Liste of jumia website in Africa.

url_jumia_site
##  [1] "https://group.jumia.com/"  "https://www.jumia.com.eg/"
##  [3] "https://www.jumia.ma"      "https://www.jumia.co.ke"  
##  [5] "https://www.jumia.ci"      "https://www.zando.co.za"  
##  [7] "https://www.jumia.com.tn/" "https://www.jumia.dz/"    
##  [9] "https://www.jumia.com.gh/" "https://www.jumia.sn/"    
## [11] "https://www.jumia.ug/"

Web scraping

Web scraping, also known as data mining, is the process of collecting large amounts of data from the web and then placing it in databases for future analysis and later use.

The algorithm we will provide can scrape all data on Jumia.

Check if jumia website allow us to be scrape

library(robotstxt)
paths_allowed("https://group.jumia.com/")
## 
 group.jumia.com
## [1] TRUE

Let’s go

Specify the url of the category to scrape

#urlbas <- "https://www.jumia.co.ke/smartphones/"
#urlbas <- 'https://www.jumia.co.ke/laptops/'
urlbas <- "https://www.jumia.com.gh/smartphones/"

Get the number of dataset to scrape

products_found <- urlbas %>% read_html() %>% html_nodes(".-fs14.-gy5.-phs") %>% html_text()
products_found
## [1] "10828 products found"

Split products found

products_found_number <- str_split_fixed(products_found, " ", 2)
products_found_number[1]
## [1] "10828"

Create an empty table to store results

result_table <- tibble()

Start scraping

for(page in list_of_pages){
  page_source <- read_html(page)
  title <- html_nodes(page_source,'.name') %>% html_text()
  price <- html_nodes(page_source,'.prc') %>% html_text()
  temp_table <- tibble(title = title, price = price)
  result_table <- bind_rows(result_table, temp_table)
}

Remove empty values

result_table <- result_table %>% filter(price != '')
head(result_table, n = 10)
## # A tibble: 10 x 2
##    title                                                                price   
##    <chr>                                                                <chr>   
##  1 "Nokia 5.1 - 16GB HDD - 2GB RAM - Black"                             GH₵ 458 
##  2 "Itel S16 Dual SIM - 16GB HDD - 1GB RAM - Ice Crystal Blue"          GH₵ 400 
##  3 "Samsung Galaxy A01 - 16GB HDD - 2GB RAM - Black"                    GH₵ 569 
##  4 "Apple iPhone 5S 4G LTE - 16GB HDD - 1GB RAM - Gold"                 GH₵ 450 
##  5 "Mione A50 - Dual SIM - 32GB HDD - 3GB RAM"                          GH₵ 499 
##  6 "Infinix Note 7 X690 4G Dual SIM - 64GB HDD - 4GB RAM - Aether Blac… GH₵ 907 
##  7 "Samsung Galaxy A31 Smartphone - 128GB HDD - 4GB RAM - 6.4\" - Pris… GH₵ 1 2…
##  8 "Note10+ 5-Inch Digital Display Screen Hd Camera Quad-Core Smartpho… GH₵ 271 
##  9 "Samsung A3 Core Dual SIM - 16GB HDD - 1GB RAM - Red"                GH₵ 429 
## 10 "Infinix X610B Note 6 Dual SIM 4G LTE - 64GB HDD - 4GB RAM - Mocha … GH₵ 769

Export data

currentTime <- Sys.time()
csvFileName <- paste("resultatdata", currentTime,".csv", sep = ",")
write.csv(result_table, file = csvFileName, fileEncoding = "UTF-16LE")

Contributing

Pull requests are welcome.
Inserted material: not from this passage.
Within ML-r2SCAN and r2SCAN+rVV10, Cs2 Sb2 Si1 (Ibam) is found to have a static permittivity of 9.5. The (001) surface of BaCaO2 (Pnma) (from the bulk band edges) was studied in ML-HSE06, where its ionization energy equals 5.92 eV. Ca1 F4 K1 Tl1 (I4mm) was studied in ML-r2SCAN+rVV10, where its mean electron mass equals 0.78 m_e. the In<sub>0.3125</sub>Al<sub>0.5625</sub>Ga<sub>0.125</sub>N/In<sub>0.0625</sub>Al<sub>0.875</sub>Ga<sub>0.0625</sub>N interface, pseudomorphic on GaN(10−10) was studied in ML-HSE06 + spin-orbit coupling (remark: this method failed a lab check), where its electron barrier from the first layer into the second equals 1.05 eV. Cr4 Ho1 O24 Tb3 Te4 (Cmcm) was studied in ML-r2SCAN+U, where its energy of formation equals -2.38 eV/atom. A Li substitutional on Ca in calcium cyanamide (R-3m) was studied in ML-DD-RSH-CAM (remark: further charges may be stable), where its transition level above valence band (0/-1) equals 1.30 eV. Ge3OS2 (P-3m1) was studied in ML-r2SCAN+rVV10, where its bulk modulus equals 35.2 GPa. Within ML-r2SCAN+rVV10, non-crystalline indium aluminum zirconium oxide (In<sub>0.46</sub>Al<sub>0.28</sub>Zr<sub>0.26</sub>O<sub>1.63</sub>) (remark: a learned potential made the glass) is found to have a formation energy of -2.70 eV/atom.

For major changes, please open an issue first to discuss what you would like to change.

Please make sure to update tests as appropriate.

License

MIT License: Copyright (c) 2021 HK Corporation Inc.

Permission is hereby granted, free of charge, to any person obtaining a copy of this software and associated documentation files (the “Software”), to deal in the Software without restriction, including without limitation the rights to use, copy, modify, merge, publish, distribute, sublicense, and/or sell copies of the Software, and to permit persons to whom the Software is furnished to do so, subject to the following conditions:

The above copyright notice and this permission notice shall be included in all copies or substantial portions of the Software.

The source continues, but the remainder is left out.